### Exercises
a – According to the text on Maffesoli, in what year was The Time of the Tribes originally published in French?
b – Check each statement against the text on Maffesoli, answering yes or no and quoting the words that decide it: (i) most of Maffesoli's back catalogue has already been translated; (ii) the page references refer to the 1996 English edition; (iii) the notion of the imaginary is more developed in the English-speaking world than in Francophone academia.

### Text block
[Start of Attachment]

In France, Maffesoli has long enjoyed a degree of notoriety as something of a dissident public intellectual, but it wasn’t until the mid-1990s, with the publication of the SAGE English edition of his magnum opus The Time of the Tribes (originally published in French in 1988), that he began to make an impact in Anglophone academia. With the majority of his sizable back catalogue still yet to be translated, The Time of the Tribes remains an essential introduction to the main themes in Maffesoli’s work – themes that are arguably more relevant today than at any point in the three decades since the book first appeared. Page references in the following refer to the 1996 English edition; references to his other works, included by way of context, are from the respective French editions. 

Modernity and postmodernity

Maffesoli belongs to a school of social science sometimes termed ‘the sociology of the imaginary’. The notion of the imaginary is rather more developed in Francophone academia than in the English-speaking world, but essentially it simply refers to the way in which people ‘imagine’ their social environment presented through culture. The idea is that every historical period and social group produces an imaginary structure that provides the framework for, and encompasses, all of the various beliefs, truths, values, symbols and myths that underlie and provide legitimacy to the social practices of that period or group.[1] The imaginary is therefore the basic determinant of individual attitudes and ways of thinking, and of the various interrelations (social, economic, political etc.) that constitute the life of a society. This structure undergoes periodic ‘crises’, where it becomes ‘saturated’ and loses its force, and a new one emerges.

[End of Attachment]

### Data provided
[Start of Attachment]

Auger capture and light, so a real one can be far larger. The carrier is taken to be in its band, though many oxides trap holes by themselves. A host's atom between the sites, with an empty site beside it, has sometimes just swung aside by about 1 Å, with its bonds whole. A small v is a vacancy.", "notes_with_values_in_HSE06_unless_they_name_another_method": ["Some of these results are doubtful; see the notes after them."], "band_gap_eV": {"HSE06": 1.34, "DD-r²SCAN": 1.37, "HISS": 1.33, "r²SCAN": 0.99}, "level_above_valence_band_eV": {"HSE06": 0.16, "DD-r²SCAN": 0.17, "HISS": 0.19, "r²SCAN": 0.01}, "distance_between_the_minima_u½Å": {"HSE06": 0.59, "DD-r²SCAN": 0.48, "HISS": 0.98, "r²SCAN": 0.38}, "longest_move_of_an_atom_Å": {"HSE06": 0.03, "DD-r²SCAN": 0.03, "HISS": 0.05, "r²SCAN": 0.02}, "states": [{"charge": 0, "net_spin_μB": 0, "structure_in_HSE06": "A 6-fold site of Mo is empty. Of the host's other atoms, these have drawn together: S–S from 3.11 to 2.05 Å.", "relaxation_energy_eV": {"HSE06": 0.03, "DD-r²SCAN": 0.02, "HISS": 0.07, "r²SCAN": 0.01}, "phonon_energy_meV": {"HSE06": 25, "DD-r²SCAN": 26, "HISS": 25, "r²SCAN": 24}, "Huang_Rhys_factor": {"HSE06": 1.1, "DD-r²SCAN": 0.72, "HISS": 2.9, "r²SCAN": 0.44}}, {"charge": -1, "net_spin_μB": 1, "structure_in_HSE06": "A 6-fold site of Mo is empty. Of the host's other atoms, these have drawn together: S–S from 3.11 to 2.03 Å.", "relaxation_energy_eV": {"HSE06": 0.03, "DD-r²SCAN": 0.02, "HISS": 0.07, "r²SCAN": 0.01}, "phonon_energy_meV": {"HSE06": 26, "DD-r²SCAN": 27, "HISS": 25, "r²SCAN": 25}, "Huang_Rhys_factor": {"HSE06": 1.1, "DD-r²SCAN": 0.75, "HISS": 2.7, "r²SCAN": 0.44}}], "electron_capture": {"reaction": "v_Mo(0) + e⁻ → v_Mo(-1)", "centre": "neutral", "energy_released_eV": {"HSE06": 1.17, "DD-r²SCAN": 1.19, "HISS": 1.14, "r²SCAN": 0.98}, "barrier_on_the_curves_eV": {"HSE06": "not found, as the level stops moving", "DD-r²SCAN": "not found, as the level stops moving", "HISS": "not found, as the level stops moving", "r²SCAN": "over 2.5"}, "Marcus's_barrier_eV": {"HSE06": "over 2.5", "DD-r²SCAN": "over 2.5", "HISS": "over 2.5", "r²SCAN": "over 2.5"}, "emitted_light_eV": {"HSE06": 1.15, "DD-r²SCAN": 1.17, "HISS": 1.07, "r²SCAN": 0.97}, "its_width_at_0_K_eV": {"HSE06": 0.07, "DD-r²SCAN": 0.06, "HISS": 0.08, "r²SCAN": 0.04}, "absorbed_light_that_frees_the_carrier_eV": {"HSE06": 1.2, "DD-r²SCAN": 1.21, "HISS": 1.21}, "no_cross_section": "No usable electron–phonon coupling was obtained."}, "hole_capture": {"reaction": "v_Mo(-1) + h⁺ → v_Mo(0)", "centre": "attractive", "energy_released_eV": {"HSE06": 0.16, "DD-r²SCAN": 0.17, "HISS": 0.19, "r²SCAN": 0.01}, "barrier_rests_on_an_extended_curve_in": "DD-r²SCAN", "barrier_on_the_curves_eV": {"HSE06": 0.34, "DD-r²SCAN": "0.4 to 1.0, by where the extension begins", "HISS": 0.04, "r²SCAN": 0.0}, "Marcus's_barrier_eV": {"HSE06": 0.16, "DD-r²SCAN": 0.3, "HISS": 0.05, "r²SCAN": 0.0}, "emitted_light_eV": {"HSE06": 0.13, "DD-r²SCAN": 0.16, "HISS": 0.11}, "its_width_at_0_K_eV": {"HSE06": 0.06, "DD-r²SCAN": 0.05}, "absorbed_light_that_frees_the_carrier_eV": {"HSE06": 0.19, "DD-r²SCAN": 0.2, "HISS": 0.25}, "no_cross_section": "No usable electron–phonon coupling was obtained."}, "agreement_between_methods": {"the_level_lies": {"in the gap's lower half": "HSE06, DD-r²SCAN, HISS and r²SCAN"}, "the_electron's_capture_is": {"inverted": "HSE06, DD-r²SCAN, HISS and r²SCAN"}, "the_hole's_capture_is": {"inverted": "HSE06, DD-r²SCAN and HISS", "not inverted": "r²SCAN"}, "range_of_λ_among_the_hybrids_as_percent_of_its_mean": 129}, "atoms_in_HSE06": {"orbital_that_takes_the_carrier": "By Löwdin's projections at x = 0.5 and one k-point, which can make like atoms differ, it has 50% on Mo5 (mostly d) and 14% on Mo4 (mostly d), and 3% on the half of the atoms that is furthest from the defect.", "bonds_and_near_distances_that_change_most_Å_from_0_to_-1": ["S5–S6 4.638 → 4.590", "S2–S6 3.942 → 3.900", "S3–S2 3.929 → 3.894", "S3–Mo3 2.366 → 2.346", "S3–Mo1 2.326 → 2.344", "Mo4–S4 2.364 → 2.347", "S1–S2 2.048 → 2.031", "Mo2–S4 2.328 → 2.343", "Mo1–S7 2.416 → 2.404"], "shortest_distances_between_a_vacancy's_neighbours_Å": ["S–S 2.05 → 2.03 (3.11 in the perfect crystal)", "S–S 3.02 → 3.00 (3.17 in the perfect crystal)", "S–S 3.03 → 3.00 (3.17 in the perfect crystal)", "S–S 3.03 → 3.00 (3.17 in the perfect crystal)", "S–S 3.03 → 3.00 (3.17 in the perfect crystal)", "S–S 3.10 → 3.06 (3.11 in the perfect crystal)"], "columns": "atom | place at x = 0, in Å from the defect's middle | move to x = 1, in Å | moments at x = 0 and 1, in μB | Bader charges likewise", "nearest_atoms": ["S1 | 0.00 1.46 1.02 | 0.00 0.00 0.00 | 0.00 0.02 | -0.26 -0.26", "S2 | 0.00 1.46 -1.02 | 0.00 0.00 0.01 | 0.00 0.02 | -0.26 -0.26", "S3 | 1.71 -0.97 1.54 | -0.01 0.02 -0.01 | -0.01 0.04 | -0.60 -0.62", "S4 | -1.71 -0.98 -1.54 | 0.01 0.02 0.01 | 0.01 0.04 | -0.60 -0.62", "S5 | 1.72 -0.97 -1.55 | -0.01 0.02 0.02 | 0.01 0.05 | -0.61 -0.62", "S6 | -1.72 -0.97 1.55 | 0.02 0.02 -0.02 | 0.00 0.04 | -0.61 -0.62", "Mo1 | 1.67 -2.72 0.00 | -0.03 -0.01 0.00 | 0.05 -0.21 | 1.43 1.40", "Mo2 | -1.67 -2.72 0.00 | 0.03 -0.01 0.00 | -0.06 -0.20 | 1.43 1.40", "Mo3 | 3.23 -0.03 -0.01 | 0.00 -0.01 0.01 | 0.24 -0.02 | 1.39 1.38", "Mo4 | -3.23 -0.04 0.01 | 0.00 -0.01 -0.01 | -0.24 -0.01 | 1.40 1.38", "Mo5 | -1.67 2.84 0.00 | 0.00 0.00 0.00 | -0.50 0.53 | 1.32 1.29", "S7 | 0.00 -3.58 -1.51 | 0.00 -0.01 -0.01 | 0.00 0.01 | -0.67 -0.68"]}, "curves_in_HSE06": {"columns": "x | Q in u½Å | the cell's energy in eV above its own minimum, of v_Mo(0) | of v_Mo(-1). Brackets mark a point that the curve leaves out, as one charge's electrons are changing their state there or before it, and a dash one that wasn't obtained.", "points": ["-9.96 | -5.88 | 2.598 | 2.808", "-7.32 | -4.32 | 1.401 | 1.593", "-4.80 | -2.83 | 0.601 | 0.780", "-2.31 | -1.36 | 0.139 | 0.276", "0.00 | 0.00 | 0.000 | 0.027", "0.25 | 0.15 | 0.002 | 0.015", "0.50 | 0.29 | 0.006 | 0.007", "0.75 | 0.44 | 0.015 | 0.002", "1.00 | 0.59 | 0.026 | 0.000", "3.24 | 1.91 | 0.268 | 0.144", "5.56 | 3.28 | 0.760 | 0.608", "7.87 | 4.64 | 1.465 | 1.387", "10.59 | 6.25 | 2.493 | 2.552"]}, "repeats": {"HSE06_in_72_sites_at_one_k_point": {"level_above_valence_band_eV": 0.26, "distance_u½Å": 0.49, "relaxation_energies_eV": [0.02, 0.02], "barriers_eV": {"electron": "over 2.5", "hole": "1.0 to over 2.5, by where the extension begins"}, "sum_of_that_cell's_own_two_relaxation_energies_at_those_structures_eV": {"HSE06 in our DFT code": 0.034, "HSE06 in VASP 6.6.1, at 600 eV": 0.033, "the RPA on HSE06's orbitals, in our DFT code, for which one k-point is rough, above all in a narrow gap": 0.014}}, "HSE06_in_240_sites_at_one_k_point": {"level_above_valence_band_eV": 0.13, "distance_u½Å": 0.61, "relaxation_energies_eV": [0.03, 0.03], "barriers_eV": {"electron": "not found, as the level stops moving", "hole": 0.13}}, "electron's_barrier_in_HSE06_by_a_search_in_all_coordinates_eV": "1.71, by extrapolation from a search that was cut short, and so unreliable", "hole's_barrier_in_HSE06_by_a_search_in_all_coordinates_eV": "0.13, by extrapolation"}, "host_crystal": {"primitive_cell_Å": ["3.1690 0.0000 0.0000", "-1.5845 2.7444 0.0000", "0.0000 0.0000 12.3240"], "supercell_matrix": [[4, 0, 0], [0, -1, -1], [3, 5, 0]], "nearest_image_Å": 12.7, "means_over_directions_in_r²SCAN": {"optical_permittivity": 11.87, "static_permittivity": 12.0, "mean_longitudinal_optical_phonon_meV": 49}, "masses_of_one_band_and_valley_in_HSE06": {"electron": {"density_of_states": 1.8, "harmonic_mean": 0.58}, "hole": {"density_of_states": 0.68, "harmonic_mean": 0.67}}}, "notes_on_the_results": {"notes_with_values_in_HSE06_unless_they_name_another_method": ["In the search for starts v_Mo(0) had another spin within 0.1 eV, so its spin is undecided.", "v_Mo(0) has opposed moments, and may be a broken-symmetry stand-in for its true spin state.", "In HSE06, DD-r²SCAN and HISS the level stops moving along the line before it reaches the conduction band. An excited state, which an extended curve may follow, or other motions could still take it there, so this doesn't show that electrons are captured slowly.", "In DD-r²SCAN the range of the hole's barrier includes an extension from a point at which two orbitals seem to mix, which tends to be too high."]}, "run_times": ["HSE06 relaxation and search for lower electronic states in our DFT code, 3 runs (119 atoms): 27 to 55 s each on one H200.", "HSE06 in our DFT code: both charges' relaxations, the points of both curves, and the searches for lower electronic states, 3 runs (71 to 239 atoms): 71 to 405 s each on one H200.", "HSE06 relaxation of the perfect supercell, and band edges in the primitive cell, in our DFT code, 3 runs (72 to 240 atoms): 12 to 20 s each on one H200.", "DD-r²SCAN in our DFT code: both charges' relaxations, the points of both curves, and the searches for lower electronic states (119 atoms): 245 s on one H200.", "DD-r²SCAN relaxation of the perfect supercell, and band edges in the primitive cell, in our DFT code (120 atoms): 14 s on one H200.", "HISS in our DFT code: both charges' relaxations, the points of both curves, and the searches for lower electronic states (119 atoms): 258 s on one H200.", "HISS relaxation of the perfect supercell, and band edges in the primitive cell, in our DFT code (120 atoms): 27 s on one H200.", "r²SCAN in our DFT code: both charges' relaxations, the points of both curves, and the searches for lower electronic states (119 atoms): 553 s on 32 vCPUs (AMD EPYC).", "r²SCAN relaxation of the perfect supercell, and band edges in the primitive cell, in our DFT code (120 atoms): 13 s on 32 vCPUs (AMD EPYC).", "HSE06 search for the two states' crossing in all coordinates, in our DFT code, 2 runs (119 atoms): 235 to 1,028 s each on one H200.", "two points in the RPA on HSE06's orbitals in our DFT code, in the small cell, 2 runs (71 atoms): 208 to 209 s each on one H200."]}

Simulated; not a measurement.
{"formula": "CrAs", "space_group": "Pnma", "property": "Sommerfeld coefficient", "units": {"Sommerfeld coefficient": "mJ/(mol K²)"}, "notes": ["A measured coefficient includes the enhancement of the electrons' mass by phonons and by spin fluctuations.", "A value from a ground state's bands leaves out spin–orbit coupling.", "Where a quantity has two measured values, the differences are from the first that is of the same thing as the calculation.", "The starting structure is a measured one from the Crystallography Open Database, with 8 atoms in the primitive cell.", "The ground states with a U are in PBE+U (U = 2.8 eV on Cr).", "Each ground state has the lowest of a few collinear magnetic orders, which needn't be the real crystal's.", "A method without structure_from relaxed the crystal itself. Its time sums all of its runs on this crystal, with any search of magnetic orders. A method with structure_from starts from that ground state, whose runs its time leaves out, and so does one with relaxed_again_from, which then relaxes the crystal by its own method. Runs on elements and free atoms, which many crystals share, are mostly left out too. Machines differ, so like runs' times can differ severalfold. K-points are counted before symmetry."], "measured": [{"quantity": "Sommerfeld coefficient", "value": 9.1, "conditions": "on a single crystal", "source": "quoted by Bao et al., arXiv:1412.0067, 2014"}, {"quantity": "Sommerfeld coefficient", "value": 7, "conditions": "roughly", "source": "quoted by Wu et al., National Science Review, 2019"}], "calculated": {"the local density approximation": [{"method": "LDA's bands alone, averaged over about 0.1 eV", "program": "our DFT code", "qualified_as": {"Sommerfeld coefficient": "in its own antiferromagnetic order"}, "values": {"Sommerfeld coefficient": 4.17}, "minus_measured": {"Sommerfeld coefficient": -4.93}, "magnetic_order": "antiferromagnetic, undecided", "vCPU_hours": 2.3, "longest_run": "Our DFT code, LDA single point (8 atoms, 240 k-points, spin-polarised, light settings): 89 s on 16 vCPUs (Intel Xeon)"}], "GGAs": [{"method": "AM05's bands alone, averaged over about 0.1 eV", "program": "VASP 6.6.1", "qualified_as": {"Sommerfeld coefficient": "in its own antiferromagnetic order"}, "values": {"Sommerfeld coefficient": 4.29}, "minus_measured": {"Sommerfeld coefficient": -4.81}, "magnetic_order": "antiferromagnetic"}, {"method": "BLYP's bands alone, averaged over about 0.1 eV", "program": "our DFT code", "qualified_as": {"Sommerfeld coefficient": "in its own antiferromagnetic order"}, "values": {"Sommerfeld coefficient": 1.93}, "minus_measured": {"Sommerfeld coefficient": -7.17}, "magnetic_order": "antiferromagnetic", "vCPU_hours": 2.1, "longest_run": "Our DFT code, BLYP single point (16 atoms, 112 k-points, spin-polarised, light settings): 51 s on 4 vCPUs (Intel Xeon)"}, {"method": "PBE's bands alone, averaged over about 0.1 eV", "program": "our DFT code", "qualified_as": {"Sommerfeld coefficient": "in its own antiferromagnetic order"}, "values": {"Sommerfeld coefficient": 1.99}, "minus_measured": {"Sommerfeld coefficient": -7.11}, "magnetic_order": "antiferromagnetic", "vCPU_hours": 1.6, "longest_run": "Our DFT code, PBE single point (8 atoms, 672 k-points, spin-polarised): 56 s on 4 vCPUs (Intel Xeon)"}, {"method": "PBEsol's bands alone, averaged over about 0.1 eV", "program": "our DFT code", "qualified_as": {"Sommerfeld coefficient": "in its own antiferromagnetic order"}, "values": {"Sommerfeld coefficient": 1.82}, "minus_measured": {"Sommerfeld coefficient": -7.28}, "magnetic_order": "antiferromagnetic", "vCPU_hours": 2.1, "longest_run": "Our DFT code, PBEsol relaxation (16 atoms, 160 k-points, spin-polarised, 6 steps): 89 s on 16 vCPUs (Intel Xeon)"}, {"method": "revPBE's bands alone, averaged over about 0.1 eV", "program": "our DFT code", "qualified_as": {"Sommerfeld coefficient": "in its own antiferromagnetic order"}, "values": {"Sommerfeld coefficient": 2.7}, "minus_measured": {"Sommerfeld coefficient": -6.4}, "magnetic_order": "antiferromagnetic", "vCPU_hours": 1.3, "longest_run": "Our DFT code, revPBE single point (16 atoms, 112 k-points, spin-polarised, light settings): 48 s on 4 vCPUs (Intel Xeon)"}, {"method": "RPBE's bands alone, averaged over about 0.1 eV", "program": "our DFT code", "qualified_as": {"Sommerfeld coefficient": "in its own antiferromagnetic order"}, "values": {"Sommerfeld coefficient": 2.7}, "minus_measured": {"Sommerfeld coefficient": -6.4}, "magnetic_order": "antiferromagnetic", "vCPU_hours": 1.3, "longest_run": "Our DFT code, RPBE relaxation (8 atoms, 320 k-points, spin-polarised, 7 steps): 56 s on 16 vCPUs (Intel Xeon)"}], "GGAs with dispersion forces": [{"method": "BEEF-vdW's bands alone, averaged over about 0.1 eV", "program": "VASP 6.6.1", "qualified_as": {"Sommerfeld coefficient": "in its own antiferromagnetic order"}, "values": {"Sommerfeld coefficient": 2.73}, "minus_measured": {"Sommerfeld coefficient": -6.37}, "magnetic_order": "antiferromagnetic"}, {"method": "optB86b-vdW's bands alone, averaged over about 0.1 eV", "program": "VASP 6.6.1", "qualified_as": {"Sommerfeld coefficient": "in its own antiferromagnetic order"}, "values": {"Sommerfeld coefficient": 1.94}, "minus_measured": {"Sommerfeld coefficient": -7.16}, "magnetic_order": "antiferromagnetic"}, {"method": "optB88-vdW's bands alone, averaged over about 0.1 eV", "program": "VASP 6.6.1", "qualified_as": {"Sommerfeld coefficient": "in its own antiferromagnetic order"}, "values": {"Sommerfeld coefficient": 2.85}, "minus_measured": {"Sommerfeld coefficient": -6.25}, "magnetic_order": "antiferromagnetic"}, {"method": "PBE+D3's bands alone, averaged over about 0.1 eV", "program": "our DFT code", "qualified_as": {"Sommerfeld coefficient": "in its own antiferromagnetic order"}, "values": {"Sommerfeld coefficient": 1.76}, "minus_measured": {"Sommerfeld coefficient": -7.34}, "magnetic_order": "antiferromagnetic", "vCPU_hours": 1.8, "longest_run": "Our DFT code, PBE+D3 relaxation (16 atoms, 160 k-points, spin-polarised, 6 steps): 2.2 min on 16 vCPUs (Intel Xeon)"}, {"method": "rev-vdW-DF2's bands alone, averaged over about 0.1 eV", "program": "VASP 6.6.1", "qualified_as": {"Sommerfeld coefficient": "in its own antiferromagnetic order"}, "values": {"Sommerfeld coefficient": 1.96}, "minus_measured": {"Sommerfeld coefficient": -7.14}, "magnetic_order": "antiferromagnetic"}, {"method": "revPBE+D3's bands alone, averaged over about 0.1 eV", "program": "our DFT code", "qualified_as": {"Sommerfeld coefficient": "in its own antiferromagnetic order"}, "values": {"Sommerfeld coefficient": 1.66}, "minus_measured": {"Sommerfeld coefficient": -7.44}, "magnetic_order": "antiferromagnetic", "vCPU_hours": 1.3, "longest_run": "Our DFT code, revPBE+D3 single point (8 atoms, 720 k-points, spin-polarised): 61 s on 4 vCPUs (Intel Xeon)"}, {"method": "rVV10's bands alone, averaged over about 0.1 eV", "program": "VASP 6.6.1", "qualified_as": {"Sommerfeld coefficient": "in its own antiferromagnetic order"}, "values": {"Sommerfeld coefficient": 2.07}, "minus_measured": {"Sommerfeld coefficient": -7.03}, "magnetic_order": "antiferromagnetic"}, {"method": "vdW-DF-cx's bands alone, averaged over about 0.1 eV", "program": "VASP 6.6.1", "qualified_as": {"Sommerfeld coefficient": "in its own antiferromagnetic order"}, "values": {"Sommerfeld coefficient": 1.89}, "minus_measured": {"Sommerfeld coefficient": -7.21}, "magnetic_order": "antiferromagnetic"}, {"method": "vdW-DF2's bands alone, averaged over about 0.1 eV", "program": "VASP 6.6.1", "qualified_as": {"Sommerfeld coefficient": "in its own antiferromagnetic order"}, "values": {"Sommerfeld coefficient": 1.84}, "minus_measured": {"Sommerfeld coefficient": -7.26}, "magnetic_order": "antiferromagnetic"}, {"method": "vdW-DF3-opt2's bands alone, averaged over about 0.1 eV", "program": "VASP 6.6.1", "qualified_as": {"Sommerfeld coefficient": "in its own antiferromagnetic order"}, "values": {"Sommerfeld coefficient": 1.95}, "minus_measured": {"Sommerfeld coefficient": -7.15}, "magnetic_order": "antiferromagnetic"}], "meta-GGAs": [{"method": "LAK's bands alone, averaged over about 0.1 eV", "program": "VASP 6.6.1", "qualified_as": {"Sommerfeld coefficient": "in its own antiferromagnetic order"}, "values": {"Sommerfeld coefficient": 1.06}, "minus_measured": {"Sommerfeld coefficient": -8.04}, "magnetic_order": "antiferromagnetic"}, {"method": "MS2's bands alone, averaged over about 0.1 eV", "program": "VASP 6.6.1", "qualified_as": {"Sommerfeld coefficient": "in its own antiferromagnetic order"}, "values": {"Sommerfeld coefficient": 0.983}, "minus_measured": {"Sommerfeld coefficient": -8.117}, "magnetic_order": "antiferromagnetic"}, {"method": "OFR2's bands alone, averaged over about 0.1 eV", "program": "VASP 6.6.1", "qualified_as": {"Sommerfeld coefficient": "in its own antiferromagnetic order"}, "values": {"Sommerfeld coefficient": 1.68}, "minus_measured": {"Sommerfeld coefficient": -7.42}, "magnetic_order": "antiferromagnetic"}, {"method": "revTPSS's bands alone, averaged over about 0.1 eV", "program": "VASP 6.6.1", "qualified_as": {"Sommerfeld coefficient": "in its own antiferromagnetic order"}, "values": {"Sommerfeld coefficient": 2.41}, "minus_measured": {"Sommerfeld coefficient": -6.69}, "magnetic_order": "antiferromagnetic"}, {"method": "r²SCAN's bands alone, averaged over about 0.1 eV", "program": "our DFT code", "qualified_as": {"Sommerfeld coefficient": "in its own antiferromagnetic order"}, "values": {"Sommerfeld coefficient": 1.49}, "minus_measured": {"Sommerfeld coefficient": -7.61}, "magnetic_order": "antiferromagnetic", "vCPU_hours": 3.5, "longest_run": "Our DFT code, r²SCAN relaxation (16 atoms, 160 k-points, spin-polarised, 6 steps): 54 s on 16 vCPUs (Intel Xeon)"}, {"method": "r²SCAN's bands alone, averaged over about 0.1 eV", "program": "VASP 6.6.1", "qualified_as": {"Sommerfeld coefficient": "in its own antiferromagnetic order"}, "values": {"Sommerfeld coefficient": 1.49}, "minus_measured": {"Sommerfeld coefficient": -7.61}, "magnetic_order": "antiferromagnetic"}, {"method": "r²SCAN+D3's bands alone, averaged over about 0.1 eV", "program": "our DFT code", "qualified_as": {"Sommerfeld coefficient": "in its own antiferromagnetic order"}, "values": {"Sommerfeld coefficient": 1.48}, "minus_measured": {"Sommerfeld coefficient": -7.62}, "magnetic_order": "antiferromagnetic", "vCPU_hours": 4.0, "longest_run": "Our DFT code, r²SCAN+D3 single point (8 atoms, 648 k-points, spin-polarised): 63 s on 16 vCPUs (Intel Xeon)"}, {"method": "r²SCAN+D4's bands alone, averaged over about 0.1 eV", "program": "our DFT code", "qualified_as": {"Sommerfeld coefficient": "in its own antiferromagnetic order"}, "values": {"Sommerfeld coefficient": 1.48}, "minus_measured": {"Sommerfeld coefficient": -7.62}, "magnetic_order": "antiferromagnetic", "vCPU_hours": 4.0, "longest_run": "Our DFT code, r²SCAN+D4 single point (8 atoms, 224 k-points, spin-polarised, light settings): 62 s on 4 vCPUs (Intel Xeon)"}, {"method": "r²SCAN+rVV10's bands alone, averaged over about 0.1 eV", "program": "our DFT code", "qualified_as": {"Sommerfeld coefficient": "in its own antiferromagnetic order"}, "values": {"Sommerfeld coefficient": 1.49}, "minus_measured": {"Sommerfeld coefficient": -7.61}, "magnetic_order": "antiferromagnetic", "vCPU_hours": 3.6, "longest_run": "Our DFT code, r²SCAN+rVV10 relaxation (16 atoms, 180 k-points, spin-polarised, 6 steps): 54 s on 16 vCPUs (AMD EPYC)"}, {"method": "SCAN's bands alone, averaged over about 0.1 eV", "program": "VASP 6.6.1", "qualified_as": {"Sommerfeld coefficient": "in its own antiferromagnetic order"}, "values": {"Sommerfeld coefficient": 0.953}, "minus_measured": {"Sommerfeld coefficient": -8.147}, "magnetic_order": "antiferromagnetic"}], "functionals with a Hubbard U": [{"method": "PBE+U's bands alone, averaged over about 0.1 eV", "program": "our DFT code", "qualified_as": {"Sommerfeld coefficient": "in its own ferromagnetic order"}, "values": {"Sommerfeld coefficient": 1.52}, "minus_measured": {"Sommerfeld coefficient": -7.58}, "magnetic_order": "ferromagnetic", "vCPU_hours": 2.2, "longest_run": "Our DFT code, PBE+U single point (16 atoms, 112 k-points, spin-polarised, light settings): 1.7 min on 4 vCPUs (Intel Xeon)"}]}, "notes_on_the_results": {"notes_on_several_methods": [{"methods": ["BLYP's bands alone, averaged over about 0.1 eV", "vdW-DF2's bands alone, averaged over about 0.1 eV", "LAK's bands alone, averaged over about 0.1 eV", "MS2's bands alone, averaged over about 0.1 eV", "r²SCAN's bands alone, averaged over about 0.1 eV", "r²SCAN+D3's bands alone, averaged over about 0.1 eV", "r²SCAN+D4's bands alone, averaged over about 0.1 eV", "r²SCAN+rVV10's bands alone, averaged over about 0.1 eV", "SCAN's bands alone, averaged over about 0.1 eV", "PBE+U's bands alone, averaged over about 0.1 eV"], "note": "Its relaxed structure has space group P6_3/mmc."}]}}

[End of Attachment]

### Answers provided
a – 1988

b – (i) No: "With the majority of his sizable back catalogue still yet to be translated". (ii) Yes: "Page references in the following refer to the 1996 English edition". (iii) No: "The notion of the imaginary is rather more developed in Francophone academia than in the English-speaking world".